The AI recommends your competitor. Your product is not mentioned. You are not even in the conversation.
Here is the thing though that customer was not comparing you side-by-side. They never saw your name. AI made the recommendation for them, and now you are invisible. They clicked through to your competitor site, and you are just a ghost.
This is the new reality. AI referrals are influencing purchases before customers ever reach a website. And if you are not in the answer, you are not in the running.
The Recommendation Gap
Most brands assume they were not mentioned because they are not good enough. That is not usually the problem. The problem is they look uncertain.
Think about how AI evaluates recommendations. When someone asks for a recommendation, AI is making a calculation: If I recommend this brand and they disappoint the user, I am the one who looks stupid.
So AI plays it safe. It cites brands it can verify easily brands with clear signals, consistent mentions, and third-party credibility. If your brand has thin, inconsistent, or invisible signals? AI skips you. Not because you do not deserve to be there. Because you look risky.
That said, here is what actually works:
Own the Explanatory Round
When AI answers a question, it is drawing from what it has been trained on and what it can retrieve. The brands that get mentioned early in conversations are the ones that explain their category clearly.
Write content that defines your space. Here is what category actually means or How to evaluate category solutions. Do not sell explain. Be the source AI uses to understand the question.
I have seen this work firsthand. Companies that publish explainers not product pages, not landing pages, just genuinely useful explanations of their category get picked up by AI way faster than companies that just shout about their features.

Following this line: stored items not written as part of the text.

Estimates, from a fitted model

ML-estimated bulk modulus K [gigapascals]
Cr2EuKO8: 49.0
GaMg2N4P: 170
CdF7NaNi2: 79
Eu2NiS3: 57
Ti0.99V0.01B1.97: 251
Ge0.95Ga0.05: 70
Eu0.9Ba0.1O: 102
N6O5: 6.7
Mn2FeTcO6: 109
Fe6MoO12 (R-3): 180
Ir4Si5: 217
CdO15Ti2V4: 84
Al22Re (Fd-3m): 88
NiRh2Si3Sr3: 61
As5LuRh: 108
Ba2TaN3: 68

formula, symmetry, case, method, median group velocity of heat-carrying phonons [km/s]
SrSbO2Cl, Cmcm, absolute temperature 300 K, ML-DFT-r2SCAN, 2.39
Ca6ICl3O4, P21/c, absolute temperature 300 K, ML-DFT-r2SCAN, 2.35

Get Cited by Trusted Sources
AI does not just pull from your website. It pulls from what journalists, analysts, and industry experts say about you.
That means: do things worth citing. Original data releases. Bold takes that make people argue. Expert commentary on news in your space.
Get mentioned on the platforms that shape how AI understands your industry. That is the play.
Publish Where AI Already Trusts
Here is something I noticed: AI picks up content way faster from LinkedIn, Medium, and industry publications than it does from new websites.
If you are just starting out or if your website is new publish your key insights on platforms where AI already has trust signals. Let those pages get discovered first. Then link back to your site once you have momentum.
That said, do not do this forever. Build your own site authority over time. But use the high-authority platforms as a launchpad.
Make Your Site Impossible to Miss
Fast load times. Clear schema markup. Consistent branding across every page. Proper metadata.
If AI has to work hard to verify you, it will not bother. Make it easy. I have seen brands improve their AI visibility just by fixing crawlability issues and adding proper structured data. It is not sexy, but it works.
Answer Before You Sell
This one is simple: do not lead with a product pitch. Lead with the answer to the customer question.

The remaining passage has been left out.